A gifted researcher, Kumasi obtained her PhD in 2010 at the age of 28, and began lecturing at KNUST. But she couldn’t forget the community members she had worked with during her doctoral research examining the impact of land use change on water quality along the Barekese catchment area. The Barekese reservoir provides more than 80 percent of the total public pipe-borne water for Ghana’s second-largest city, Kumasi, which is home to 2.5 million people. During the past two decades, persistent degradation of the watershed has raised concerns about deteriorating water quality.

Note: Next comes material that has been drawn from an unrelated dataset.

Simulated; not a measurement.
{"formula": "Y3CoB7", "space_group": "Cmcm", "property": "relaxed structure and formation energy", "method": {"name": "r²SCAN", "program": "dft", "known_error": "On magnetic metals in our tests, it missed measured formation enthalpies by 0.08 eV per atom and volumes by 2% on average. Its competing phases and elements may have used any of our builds. Put on one zero, their energies agreed within 0.13 meV per atom in nine of ten, but about one magnetic run in fifty ended in another state."}, "notes": ["A learned potential took the relaxation's first steps, and DFT finished it. No distortion of lower symmetry was looked for, except any that an order of spins or orbitals brings, so the crystal may be unstable against one.", "The hull is built from a list of measured and predicted phases of these elements, in the same method. Most of those were relaxed by a learned potential and then loosely by DFT, which in a few left the potential's cell as it was.", "In our tests the cohesive energies of 22 transition metals missed by 0.4 eV per atom on average, and a compound carries its elements' errors in proportion.", "The states at the Fermi level are averaged over about 0.1 eV.", "A label such as Y1 counts that element's sites, in the structure's order.", "The formation energy is relative to hcp Y (ferromagnetic in r²SCAN, unlike the real metal; the moments lower that metal by about 40 meV per Y atom), ferromagnetic fcc Co (lower in r²SCAN than its usual form) and α-rhombohedral B.", "Our list of phases has no other structure of this formula, so none was compared.", "r²SCAN puts the magnetic metals Cr, Fe and Co too low in energy beside many of their compounds, so one that has been made can seem unstable, most of all where that element is among its competing phases. In our tests, the formation energies of CoSb, Co₂P, Zr₂Co, HfCo₂, FeGe, FeSi and Cr₃Si lay about 0.1 to 0.2 eV per atom above measured ones, but those of Pt's alloys with Cr or Fe (CrPt₃, FePt, FePt₃ and Fe₃Pt) lay about as far below.", "r²SCAN can give a metal moments that are too large, or that the real one lacks, and can choose the wrong order."], "values": {"formation_energy_eV_per_atom": -0.588, "energy_above_hull_meV_per_atom": 44, "cohesive_energy_eV_per_atom": 6.08, "band_gap_eV": 0.0, "states_at_fermi_level_per_eV_per_atom": 0.22, "unenhanced_sommerfeld_coefficient_mJ_per_K2_per_mol_of_atoms": 0.52, "density_g_per_cm3": 5.32, "volume_Å3_per_atom": 11.39, "magnetic_order": "antiferromagnetic", "kind_of_order_is_decided_in_this_method": true, "net_moment_μB_per_formula_unit": 0.0, "dimensions_of_bonding": 3, "is_polar": false, "nearest_neighbours_Å": {"B–B": 1.71, "Co–B": 2.25, "Y–B": 2.61}, "neighbours": {"Y1": "11 B (10 at 2.64 to 2.68 and 1 at 3.42 Å), 1 Co at 2.98 Å and 8 Y (2 at 3.41, 4 at 3.42 and 2 at 3.63 Å)", "Y2": "11 B at 2.61 to 2.72 Å, 2 Co at 3.01 and 3.07 Å and 7 Y at 3.41 to 3.63 Å", "Co": "10 B (2 at 2.25, 4 at 2.26 and 4 at 2.28 Å) and 5 Y (1 at 2.98, 2 at 3.01 and 2 at 3.07 Å)", "B1": "2 B at 1.71 Å (112° apart), 2 Co at 2.25 Å and 5 Y (4 at 2.67 and 1 at 3.42 Å)", "B2": "3 B (1 at 1.91 and 2 at 1.95 Å) and 6 Y at 2.64 to 2.72 Å", "B3 and B4": "3 B at 1.71 to 1.96 Å, 2 Co at 2.26 to 2.28 Å and 4 Y at 2.61 to 2.65 Å"}, "shortest_distances_of_other_pairs_Å": {"Co–Co": 3.41}, "lowest_mixture_of_other_formulas": [{"formula": "Y2B5", "space_group": "P2_1/c", "share_of_atoms": 0.742, "formation_energy_eV_per_atom": -0.668, "structure_is_by_analogy": true}, {"formula": "YCo2B2", "space_group": "I4/mmm", "share_of_atoms": 0.208, "formation_energy_eV_per_atom": -0.526, "structure_is_from": "the Materials Project"}, {"formula": "Y5Co2B6", "space_group": "R-3m", "share_of_atoms": 0.049, "formation_energy_eV_per_atom": -0.52, "structure_is_by_analogy": true}], "energy_above_that_mixture_meV_per_atom": 44}, "structure": {"cell": {"a": 3.41, "b": 15.74, "c": 9.336}, "sites": [["Y", "4c", 0, 0.2438, 0.25], ["Y", "8f", 0, 0.1053, 0.5609], ["Co", "4c", 0, 0.0545, 0.25], ["B", "4c", 0, 0.4611, 0.25], ["B", "8f", 0, 0.2724, 0.5332], ["B", "8f", 0, 0.3705, 0.6531], ["B", "8f", 0, 0.4782, 0.5981]], "relaxed_in": "r²SCAN", "before_relaxation": {"source": "a calculated one from the Alexandria database", "space_group": "Cmcm", "cell": {"a": 3.409, "b": 15.756, "c": 9.341}, "sites": [["Y", "4c", 0, 0.2436, 0.25], ["Y", "8f", 0, 0.1053, 0.5612], ["Co", "4c", 0, 0.0543, 0.25], ["B", "4c", 0, 0.4613, 0.25], ["B", "8f", 0, 0.2723, 0.5327], ["B", "8f", 0, 0.3699, 0.653], ["B", "8f", 0, 0.4782, 0.5977]]}}, "notes_on_the_results": {"notes": ["The relaxed crystal is itself among the listed phases, one built by analogy with a form of Y₃FeB₇."]}, "run_times": {"relaxation_and_ground_state": ["The learned potential PET-OMat, first guess at the structure, which DFT may not use (22 atoms): 8 s on 4 vCPUs (AMD EPYC).", "r²SCAN single point, 5 runs (22 atoms): from 15 s (160 k-points, light settings) to 51 s (40 k-points, spin-polarised) on 4 vCPUs, summing to 2.1 min.", "r²SCAN single point, 13 runs: from 9 s (22 atoms, 192 k-points, light settings) to 5.1 min (88 atoms, 48 k-points, spin-polarised, light settings) on 16 vCPUs (AMD EPYC), summing to 17 min.", "r²SCAN relaxation, 5 runs (22 atoms, spin-polarised): from 30 s (160 k-points, 6 steps) to 88 s (192 k-points, 9 steps) on 16 vCPUs (AMD EPYC), summing to 5.0 min.", "r²SCAN single point with band energies (22 atoms, 432 k-points, bands at 181 k-points, spin-polarised): 1.7 min on 16 vCPUs (AMD EPYC).", "Together these used 6.4 vCPU-hours."]}}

Kumasi found that the reservoir is seriously polluted, in part by local communities’ sanitation and agricultural practices. She discovered that land rights dating back 40 years factored largely in the situation. People had little regard for the reservoir, whose construction had forced them off their farms and ended their way of life. Going far beyond her lab research, Kumasi submitted a policy brief to the government, strongly recommending land and environmental policy changes for displaced people living along the reservoir.
“If implemented, these recommendations could help solve many of the conflicts between local communities and natural resource conservation projects,” says Kumasi. “It is hoped that such a policy would provide communities with a sustainable livelihood, and that they, in turn, would begin to conserve natural resources.”
Kumasi says that the guidance she received from her AWARD Mentor has sharpened her career focus.